But Sen. Charles Grassley, R-Iowa, chairman of the Senate Finance Committee, said Sept. 13 that he had heard of the proposal as a “rumor, and I am not going to consider it a serious rumor until leadership talks to me about it.”

And Rep. William Thomas, R-Calif., chairman of the House Ways and Means Committee, responded by saying, “There are a number of ideas that have been floated. Some are better than others.”

Grassley, meanwhile, said in a memo released to reporters Sept. 13 that the inability to extend the expired tax cuts before Congress recesses to campaign for re-election could, at best, create administrative problems for the Internal Revenue Service or, at worst, cause some taxpayers to miss out on tax benefits they are entitled to.
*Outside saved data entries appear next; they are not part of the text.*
DFT results

gaseous Mg(OAc), name: (acetato)magnesium | r2SCAN-D4//ωB97X-D3(BJ) (remark: not checked against measurements) | vertical ionization energy 6.94 eV | adiabatic ionization energy 6.79 eV | vertical electron affinity 0.66 eV | adiabatic electron affinity 0.78 eV | anion vertical detachment energy 0.96 eV
first transition state in the aqueous cleavage of the Si-F bond of Si(OH)3-F by water (helped by H3PO4), 3 further explicit waters, etchant at 1 mol/L, associative path; at this point: Si-O forms | B3LYP-D4/C-PCM | Si-F distance (bond to the leaving group) 1.642 Å | magnitude of the imaginary frequency 140 cm-1 | Si-O distance (forming bond) 2.292 Å | angle between the forming bond and the bond to the leaving group 177 degrees
clean (110) surface of tungsten, reaction [C5H7O2]* + Ru(tmm)(CO)3 → [C5H7O2]Ru(tmm)(CO)2* + CO (Ru(tmm)(CO)3 = tricarbonyl(trimethylenemethane)ruthenium) at a full inhibitor layer of acetylacetone (enol) (bound by Hacac → C5H7O2* + ½ H2; 2.7 per nm²), 1.48 nm² supercell | rev-vdW-DF2//r2SCAN+rVV10 (remark: not checked against measurements; a higher saddle may lie on the way; the top may be a constrained point on the way into the layer) | transition-state energy (relative to the separated reactants) 2.43 eV
the gas-phase ion-pair formation e⁻ + AsFBr → AsF⁺ + Br⁻ + e⁻ | B2GP-PLYP-D3(BJ)//ωB97X-D3(BJ) (remark: not checked against measurements) | thermochemical threshold energy at 0 K 8.75 eV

DFT results

When Y4N2Te3 (010) (space group C2/m) (thickness t = 6.1 Å) is calculated with HSE06, the theoretical smallest direct gap is 1.267 eV.
We ran PBEsol on bismuth trioxide (Bi2O3) (space group Pbcn) and found that its theoretical smallest direct gap is 2.061 eV. When Bi2O3 (β, tetragonal, P-421c) is measured, the band gap is 2.58 eV.
We ran PBEsol on scheelite-type scandium vanadate (001) (space group I41/a) (thickness t = 5.3 Å) and found that its theoretical smallest direct gap is 2.962 eV. When bulk ScVO4 (I41/amd) is measured, the optical gap is 3.49 eV (77 K, lowest band of the luminescence excitation spectrum).
When AlGaS2Se (010) (space group Cm) (thickness t = 9.3 Å) is calculated with WC (remark: doubtful: the cells may differ in a second way, such as a distortion that only some of them made, so their differences needn't come from the stated change), the theoretical smallest direct gap is 2.301 eV.
We ran HSE12s on ordered Mg0.5Cd0.5Te (110) (space group Pmc21) (thickness t = 15.8 Å) and found that its theoretical smallest direct gap is 2.621 eV.
When the (11-20) facet of cesium rubidium cadmium phosphide CsRbCd2P2 (space group P-3m1) (thickness t = 4.4 Å) is calculated with HISS, the theoretical smallest direct gap is 1.707 eV.
We ran r2SCAN+rVV10 on the scandium thallium sulfide ScTl5S4 (space group C2/m) and found that its theoretical smallest direct gap is 1.702 eV.
We ran optB88-vdW on a nanosheet of TiZr2S4Se2 (space group Cm) (N = 2 layers) and found that its theoretical smallest direct gap is 0.568 eV.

Computed values

PET-MAD-S 1.6 (machine-learned potential) run on YIn4N5 (space group I4/m), -1.5% equibiaxial strain in (001) finished: energy relative to the unstrained structure = 5.907 meV per atom, mean in-plane stress (negative in compression) = -5.006 GPa
PET-OMat-S (machine-learned potential) run on chalcopyrite silver indium disulfide (space group I-42d), +1% equibiaxial strain in (110) finished: energy relative to the unstrained structure = 1.287 meV per atom, mean in-plane stress (negative in compression) = 0.802 GPa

The tax extenders were left in limbo when the Senate in late July failed to stop debate on a so-called “trifecta” package.
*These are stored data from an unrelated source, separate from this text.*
DFT results

formula  space group  theory  remark  formation energy [eV per atom]  lab value
OSiTi3  Cmcm, orthorhombic  MS-B86bl  doubtful: it includes the strain energy of another functional's geometry  -1.4  -
V5Ru3  P4/mmm  RPA@r2SCAN  -  -0.3  -
H8O12P2Zn3  P2_1/c, monoclinic  HSE  -  -1.6  H8O12P2Zn3 (α-hopeite, Pnma): formation enthalpy = -4102 kJ/mol (298 K)
AgAuPt2W2  Imma, orthorhombic  r²SCAN  -  -0.1  -
Cd2PbS3  C2/c, monoclinic  PET-OMAD-S (machine-learned potential)  -  -0.5  -
C8H26Al2N4  P-1  HSE  doubtful: it includes the strain energy of another functional's geometry  -0.2  -
C2Cl4N3As  Cmcm  DFT-LDA  doubtful: it includes the strain energy of another functional's geometry  -0.2  -
V2GaS4  I41/amd  r²SCAN  -  -1.2  -
As2Ga4NP  P-4m2, tetragonal  r²SCAN  -  -0.3  -
Sr4Ni5Pd3Sn2Ge6  Fmm2  MACE-MPA-0 (machine-learned potential)  -  -0.5  -
CrMnRh4Al2  P4/mmm  SevenNet-l3i5 (machine-learned potential)  -  -0.7  -
Ag2Au4Sn3  C2/m, monoclinic  PET-OMAD-S (machine-learned potential)  -  -0.1  -
CuGe2S3  P-3m1, trigonal  PET-OMAD-S (machine-learned potential)  -  -0.2  -
AgAsIn2Se2  I-4m2, tetragonal  MS0  -  -0.4  -
Au5Rh3  I-4m2, tetragonal  PET-OMat-S (machine-learned potential)  -  0.2  -
1T-TaTe2  P-3m1  SCAN+rVV10  -  -0.3  -
BrHILu  P3m1, trigonal  r2SCAN+D3(BJ)  -  -1.6  -
Br2I2S3W2  P1, triclinic  rev-vdW-DF2  -  -0.4  -
LiGeBiS3  P3m1  HSE  -  -0.6  -
AlNi5Se2  I4/mmm, tetragonal  HSE06+D3(BJ)  doubtful: it includes the strain energy of another functional's geometry  -0.4  -
Ca4In3Mg  R-3m, rhombohedral  PET-OMat-S (machine-learned potential)  -  -0.4  -
Al4CeCo  Cmcm, orthorhombic  PET-OMat-S (machine-learned potential)  -  -0.5  -
ZrMo2SnSe8  P2/m  HSE  doubtful: it includes the strain energy of another functional's geometry  -0.6  -
AsBiK6  P-6m2, hexagonal  SevenNet-l3i5 (machine-learned potential)  -  -0.4  -
BiINdO4Sb  I4/mmm, tetragonal  GGA-PBEsol  -  -2.0  -
Co2HfNi2Zn2Zr  P-4m2, tetragonal  WC  doubtful: it includes the strain energy of another functional's geometry  -0.4  -
LuV2  P6/mmm  HSE  -  0.4  -
LiNaO4S  I-4, tetragonal  MACE-MPA-0 (machine-learned potential)  -  -2.0  -
CdPb2Pd3Y3  Amm2, orthorhombic  PET-OMat-S (machine-learned potential)  -  -0.7  -
GeSe4Sn3  R3m, rhombohedral  WC  doubtful: it includes the strain energy of another functional's geometry  -0.4  -
BCl5H3NSiSn  P2_1/m, monoclinic  HSE06+D3(BJ)  doubtful: it includes the strain energy of another functional's geometry  -0.7  -
AlGa2N3  P-3m1, trigonal  optB88-vdW  doubtful: it includes the strain energy of another functional's geometry  -0.5  -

Besides extending the tax cuts, the bill would have increased the minimum wage and made permanent an estate tax cut package that would cost an estimated 80% of the cost of total repeal. The measure failed by 3 votes, four after Sen. William Frist, R-Tenn., a prime supporter of the expensive tax cut package, changed his vote so as to give him the flexibility to seek a re-vote on the bill. The package was devised at Sen. Frist’s request by Rep. Thomas.

The “extenders” package includes provisions to extend and expand the research and development tax credit and other business tax benefits, and tax cuts for individuals, including the state sales tax deduction, tuition deduction and deduction for teachers’ out-of-pocket classroom expenses.
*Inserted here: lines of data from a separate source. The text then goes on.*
DFT results

| Formula | Space group | System | Functional | Work function [eV] |
|---|---|---|---|---|
| Ge1 Ir2 Mg2 | Immm | (101) slab, outermost layer a half layer of Ge, subsurface Mg | r2SCAN meta-GGA | 4.13 |
| Cu3 Si1 | I4/mmm | (101) slab, outermost layer Si, subsurface Cu and Cu | r2SCAN meta-GGA | 4.89 |
| C15 GdIr<sub>2</sub> | - | (100) slab, outermost layer Gd, subsurface 2 Ir | r2SCAN meta-GGA | 3.13 |
| Ir1 Mg1 Nd4 | F-43m | (100) slab, outermost layer a half layer of Mg, subsurface 2 Ir | r2SCAN meta-GGA | 3.34 |
| B4 Fe1 | Pnnm | (100) slab, outermost layer a half layer of B, subsurface B | r2SCAN meta-GGA | 4.89 |
| B18 Ba2 La1 | P4/mmm | (001) slab, outermost layer Ba, subsurface B, 4 B, B and Ba | r2SCAN meta-GGA | 1.82 |
| Bi1 Ti2 | I4/mmm | (001) slab, outermost layer Bi, subsurface Ti | r2SCAN meta-GGA | 3.67 |
| In2 N3 Ti5 | R-3m | (10-11) slab, outermost layer In, subsurface Ti, Ti, N, N and Ti | r2SCAN meta-GGA | 3.82 |
| Er5Au2Bi | I4/mcm | (101) surface, ending in Er over Er and Er | r2SCAN meta-GGA | 3.05 |
| Au1 Si1 Th1 | P-6m2 | (10-10) slab, outermost layer Au, subsurface Si | r2SCAN meta-GGA | 4.02 |
| C1 Mn2 Si2 Y2 | C2/m | (100) slab, outermost layer a half layer of Y, subsurface C | r2SCAN meta-GGA | 2.81 |
| Au1 In1 La1 | P-62m | (11-21) slab, outermost layer AuIn, subsurface La | r2SCAN meta-GGA | 3.79 |
| TiAl2 | I41/amd | (116) surface, ending in TiAl2 over TiAl2 | r2SCAN meta-GGA | 4.49 |
| SrBe13 | Fm-3c | (111) surface, ending in 3 Be over Be | r2SCAN meta-GGA | 4.63 |
| Ca1 O2 | C2/c | (110) slab, outermost layer CaO, subsurface 2 O | r2SCAN meta-GGA | 4.65 |
| vasilite (Pd<sub>16</sub>S<sub>7</sub>) | - | (111) slab, outermost layer S, subsurface 3 Pd | r2SCAN meta-GGA | 5.43 |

crystal; space group; system; experimental value; method; remark; result
monoclinic AlGeSiO₆; No. 3; +1.6% (001) biaxial strain, out-of-plane dimension fixed; -; DFT-LDA; doubtful; energy relative to the unstrained cell 5.020 meV/atom
rhombohedral CdMnTe₂; No. 160; -; -; GGA-PBE; not the ground state; "elastic constant C44 10.91 GPa; largest spin moment on one atom 4.318 μB; Poisson's ratio (Hill average) 0.348; longitudinal speed of sound in a polycrystal 3.230 km/s; transverse speed of sound in a polycrystal 1.559 km/s; elastic Debye temperature 161.0 K"
tetragonal In₂ScAlO₆; No. 123; -; -; GGA-PBE; -; formation energy -1.78 eV/atom
Ga4PAsSb2; Cm; -; -; HSE06@PBE; -; calculated band gap 0.89 eV
monoclinic TiTa₂Nb₂N₅; No. 12; biaxial ε_∥ = +1%, (001) plane; -; SevenNet-l3i5 (machine-learned potential); -; "energy relative to the unstrained cell 2.747 meV/atom; mean in-plane stress, positive in tension 4.023 GPa"
tetragonal Zn₄CdS₅; No. 119; -; -; SevenNet-0 (machine-learned potential); -; formation energy -0.77 eV/atom
trigonal Ga₂Al₂N₃Sb; No. 156; -; -; PET-OMat-S (machine-learned potential); -; lowest optical phonon at the zone centre (negative if imaginary) 42.60 cm⁻¹
MgCdZn2O4; Amm2; -; -; GGA-PBE; doubtful; static dielectric constant 9.7
GeF2; P212121; +3% uniaxial strain along [001]; -; rev-vdW-DF2; -; "hole mass (harmonic mean over directions) 2.442 m_e; energy relative to the unstrained cell 0.643 meV/atom; uniaxial stress, positive in tension 0.816 GPa"
orthorhombic AuScZr₂O₆; No. 25; -; -; GGA-PBEsol; -; hole mass (harmonic mean over directions) 1.764 m_e
hexagonal cadmium sulphide; No. 194; -; CdS (phase not stated): band gap = 2.4 eV (bulk crystal); revPBE; -; calculated band gap 0.56 eV
trigonal Ti₂S₃Se; No. 156; at a pressure of 1 GPa; -; PBE+D3(BJ); -; density of states within about 0.2 eV of the Fermi level 0.239 states/eV per atom
monoclinic HfZr₄WN₆; No. 6; -; -; GGA-PBEsol; -; formation energy -1.66 eV/atom
KBiTi2O6; P4/mmm; on the lattice of KBiZr2O6; unstrained K0.5Bi0.5TiO3 (alloy, P4mm): optical gap = 3.01 eV (ceramic, direct-gap Tauc plot, UV-visible Tauc plot); HSE03; -; calculated band gap 2.59 eV
trigonal Sn₄S₇Se; No. 156; under uniaxial strain of +3% in the [0001] direction; -; PET-OMat-S+D3(BJ) (machine-learned potential); -; volume 23.7 Å³/atom
monoclinic InGa₂AlP₄; No. 6; +1.5% (010) biaxial strain, out-of-plane dimension fixed; -; GLLB-SC; -; calculated smallest direct gap 1.706 eV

First-principles data

We ran HSE06 on interstitial H atom in the vicinity of the a-Al₂O₃/a-InGaZn₄O₇ interface (within amorphous Al₂O₃, 4.5 Å off interface 1, attached to 1 O in charge state q = +1, to 2 Al in charge state q = -1) (remark: one site in one model; shallow levels aren't counted) and found that its stable defect charge from VBM to CBM of amorphous InGaZn₄O₇ is 1 e.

DFT results

gas-phase reaction YCp3 + H2O → YCp2(OH) + CpH; transition-state theory on PBE0-D3(BJ) (remark: not checked against measurements; the saddle lies below the separated products; the barrier from the reactants' complex may be much higher); log10 of the rate per molecule in s⁻¹ under 100 Pa of the co-reactant (200 °C) 2.3; log10 of the rate per molecule in s⁻¹ under 100 Pa of the co-reactant (300 °C) 2.4; log10 of the rate per molecule in s⁻¹ under 100 Pa of the co-reactant (400 °C) 2.5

Frist had told reporters he would not bring the trifecta legislation to the floor this month if a Republican working group couldn’t sweeten the legislation to gain the three additional votes for passage.

“If not, we’ll not bring it back up,” he said. “We all know politics is playing a role in all of this. The closer we get to the election, the more of a challenge it will be.”

Frist charged that Democrats are “obstructing” Republicans from passing the bill.

But Sen. Harry Reid, D-Nev., Democratic minority leader, said in a statement later that, “All of the items that we need to pass, such as the state and local sales tax deduction, could get done by the Senate in two minutes if the Republicans would simply give up holding them hostage to their desire to provide billions of dollars of tax cuts to the wealthiest 8,100 families in our country.”